Moore pointed to numbers from Lux Research, a financial analysis firm, as to why such a map is important.

In 2006, worldwide spending on nanotechnology research and development reached $12.4 billion, a 30 percent increase from the previous year. Lux Research also predicts that by 2014, 15 percent of all manufactured goods, roughly $2.6 trillion worth, will incorporate nanotechnology.

"The most surprising thing for me was how many different places around the country were in an upper tier," said Natalie Chin, project assistant. "That second tier, they have the potential to become huge like Seattle, Houston, Austin, Atlanta, Raleigh. The diversity of companies and universities, government labs and the research centers in those areas was really interesting," Chin said.

The nonprofit group, funded by the Smithsonian Institution, Woodrow Wilson International Center for Scholars and the Pew Charitable Trust as well as private donors, included on its map any company that identified itself as engaging in nanotechnology. Researchers drew data from four sources, including the International Nanotechnology Business Directory, according to Chin.

Moore said: "We don't pretend that we have been able to capture everything that's nano. There are companies that use and produce nanotechnology and who are not labeling them as such, and others who are producing product that isn't nano, but saying that it is."

Nanotechnology, broadly speaking, could include a wide range of scientific or high-tech endeavors that involve manipulating material as small as a nanometer.
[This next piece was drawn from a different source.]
{"formula": "diffusion of Ge along the Σ9 (221)[1-10] symmetric tilt grain boundary of fcc Cu", "xc": "GGA-PBEsol", "remark": "the same calculation in r2SCAN missed its lab check", "migration barrier of the pair of substitutional Ge and a vacancy on Cu sites (along [1-10]) [eV]": 0.45, "migration barrier of the pair of substitutional Ge and a vacancy on Cu sites (along [11-4]) [eV]": 0.49, "migration barrier of the Ge interstitial or interstitialcy (along [1-10]) [eV]": 0.40, "migration barrier of the Ge interstitial or interstitialcy (along [11-4]) [eV]": 0.53}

Within GGA-PBEsol, Mg2Cd3STe4 in R3m (remark: without LO-TO splitting) is found to have a top zone-centre optical mode of 290 cm^-1.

For comparison, a human hair is roughly 100,000 nanometers wide.

"Eighty percent of the public knows nothing. This will help people realize that this little thing is big," said Moore.

Easily searchable and accessible, the map could also be used as an aid to local community groups concerned about the dangers that specific types of nanotechnology could potentially cause in their community if not regulated properly.